C13D-03
Surface and Basal Roughness in Radar Sounding Data: Obstacle and Opportunity

Monday, 14 December 2015: 14:10
3007 (Moscone West)
Dustin M Schroeder1, Cyril Grima2 and Mark Haynes1, (1)Jet Propulsion Laboratory, California Institute of Technology, Pasadena, CA, United States, (2)Institute for Geophysics, Austin, TX, United States
Abstract:
The surface and basal roughness of glaciers, ice sheets, and ice shelves can pose a significant obstacle to the visual interpretation and quantitative analysis of radar sounding data. Areas of high surface roughness – including grounding zones, shear margins, and crevasse fields – can produce clutter and side-lobe signals that obscure the interpretation of englacial and subglacial features. These areas can also introduce significant variation in bed echo strength profiles as a result of losses from two-way propagation through rough ice surfaces.
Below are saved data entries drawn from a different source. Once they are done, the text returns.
A fitted model's guesses for real and hypothetical materials:

ML-r2SCAN on a learned potential's paths predicts that Pt(i) diffusion in ScZrPt [Pnma] (path: the easiest) has a migration barrier E_m of 1.15 eV.
ML-HSE06 on a learned potential's paths gives migration of the N vacancy in C22H16N2O12 [P-1] (ion charge: 2, path: the easiest) a migration barrier E_m of 1.36 eV.
ML-r2SCAN+rVV10 on a learned potential's paths predicts that Cd migration by the interstitial mechanism in CdZnTe2 [P-4m2] (charge: 2, path: the easiest) has a migration barrier E_m of 0.42 eV.
ML-r2SCAN on a learned potential's paths predicts that Au migration by the interstitial mechanism in Hf4AuGaN2 [P-6m2] (path: the easiest) has a migration barrier E_m of 0.35 eV.
ML-HSE06 on a learned potential's paths predicts that F(i) diffusion in BiIrF8 [P21/m] (ion charge: -1, path: the easiest) has a migration barrier E_m of 0.48 eV.
ML-r2SCAN on a learned potential's paths gives Sr migration by the interstitial mechanism in SrTa2O6 [Pnma] (charge: 2, path: the easiest) a migration barrier E_m of 3.77 eV.
ML-r2SCAN on a learned potential's paths gives migration of the Ga vacancy in LaV6Ga3C4 [P63/mmc] (path: the easiest) a migration barrier E_m of 0.75 eV.
ML-HSE06 on a learned potential's paths gives migration of the Mn vacancy in MnSe [Pnma] (ion charge: 2, path: the easiest) a migration barrier E_m of 0.63 eV.
ML-r2SCAN on a learned potential's paths gives O migration by the vacancy mechanism in Sr4Zr3GeO12 [I4mm] (charge: -2, path: the easiest) a migration barrier E_m of 0.59 eV.
ML-HSE06 on a learned potential's paths predicts that Sr migration by the vacancy mechanism in SrCO3 [Pnma] (charge: 2, path: the easiest) has a migration barrier E_m of 1.32 eV.
ML-r2SCAN on a learned potential's paths predicts that migration of the Ti vacancy in Ti2Cr2O7 [P-1] (ion charge: 1, path: the easiest) has a migration barrier E_m of 2.31 eV.
ML-r2SCAN on a learned potential's paths gives Cu(i) diffusion in CuAuSbTe [R-3m] (path: the easiest) a migration barrier E_m of 0.24 eV.
ML-r2SCAN on a learned potential's paths gives migration of the O vacancy in HfCeO4 [Cmmm] (ion charge: -2, path: the easiest) a migration barrier E_m of 0.72 eV.
ML-r2SCAN+rVV10 on a learned potential's paths predicts that Rh migration by the interstitial mechanism in KRhU2S4 [Cmcm] (path: the easiest) has a migration barrier E_m of 0.70 eV.
ML-HSE06 on a learned potential's paths gives La migration by the interstitial mechanism in La3Y3In2O12 [Ia-3] (charge: 3, path: the easiest) a migration barrier E_m of 1.22 eV.
ML-r2SCAN+rVV10 on a learned potential's paths gives migration of the Sc vacancy in MnScAlS4 [Imma] (ion charge: 2, path: the easiest) a migration barrier E_m of 1.02 eV.
ML-HSE06 on a learned potential's paths predicts that migration of the Cu vacancy in CuPO3 [Pma2] (ion charge: 1, path: the easiest) has a migration barrier E_m of 0.58 eV.
ML-r2SCAN+rVV10 on a learned potential's paths gives Sb(i) diffusion in GaSb [F-43m] (path: the easiest) a migration barrier E_m of 0.32 eV.
ML-r2SCAN on a learned potential's paths predicts that migration of the Fe vacancy in ScFe4As2 [P42/mnm] (path: the easiest) has a migration barrier E_m of 0.81 eV.
ML-r2SCAN on a learned potential's paths predicts that migration of the Pb vacancy in Pb4HfMn3O12 [I4mm] (ion charge: 2, path: the easiest) has a migration barrier E_m of 2.66 eV.
ML-r2SCAN on a learned potential's paths predicts that migration of the As vacancy in V4As3 [Cmcm] (path: the easiest) has a migration barrier E_m of 1.21 eV.
ML-r2SCAN+U on a learned potential's paths predicts that migration of the Na vacancy in Ba3Na8LaCo4O16 [P-1] (ion charge: 2, path: the easiest) has a migration barrier E_m of 0.72 eV.
ML-r2SCAN+rVV10 on a learned potential's paths predicts that migration of the Rb vacancy in RbCu3Se2 [C2/m] (ion charge: 2, path: the easiest) has a migration barrier E_m of 0.52 eV.
ML-r2SCAN on a learned potential's paths predicts that migration of the Cu vacancy in Cu3TaTeSe3 [R3m] (ion charge: 1, path: the easiest) has a migration barrier E_m of 1.04 eV.
ML-r2SCAN on a learned potential's paths gives Ba migration by the interstitial mechanism in BaGa2Sb2 [R-3m] (path: the easiest) a migration barrier E_m of 0.76 eV.
ML-r2SCAN on a learned potential's paths gives Ni migration by the vacancy mechanism in YNi2Si [P6222] (path: the easiest) a migration barrier E_m of 1.22 eV.
ML-r2SCAN on a learned potential's paths predicts that migration of the Ba vacancy in BaSi2S5 [Pnma] (ion charge: 2, path: the easiest) has a migration barrier E_m of 1.13 eV.
ML-HSE06 on a learned potential's paths gives S(i) diffusion in VO(S2O7)(SO4) [P-1] (ion charge: 4, path: the easiest) a migration barrier E_m of 1.02 eV.
ML-r2SCAN on a learned potential's paths predicts that migration of the Al vacancy in Al3CrRh [Cmcm] (path: the easiest) has a migration barrier E_m of 0.50 eV.
ML-r2SCAN on a learned potential's paths predicts that Al(i) diffusion in SbAlGe [P4/nmm] (path: the easiest) has a migration barrier E_m of 0.52 eV.
ML-r2SCAN on a learned potential's paths predicts that interstitial vanadium diffusion in SmMgV [P-62m] (path: the easiest) has a migration barrier E_m of 0.50 eV.
ML-r2SCAN on a learned potential's paths predicts that migration of the Ga vacancy in GaSb3O6 [Cc] (ion charge: 2, path: the easiest) has a migration barrier E_m of 1.27 eV.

Similarly, reflections from rough basal interfaces beneath ice sheets and ice shelves can also result in large, spatially variable losses in bed echo power. If unmitigated and uncorrected, these effects can degrade or prevent the definitive interpretation of material and geometric properties at the base of ice sheets and ice shelves using radar reflectivity and bed echo character. However, these effects also provide geophysical signatures of surface and basal interface character – including surface roughness, firn density, subglacial bedform geometry, ice shelf basal roughness, marine-ice/brine detection, and crevasse geometry – that can be observed and constrained by exploiting roughness effects in radar sounding data. We present a series of applications and approaches for characterizing and correcting surface and basal roughness effects for airborne radar sounding data collected in Antarctica. We also present challenges, insights, and opportunities for extending these techniques to the orbital radar sounding of Europa’s ice shell.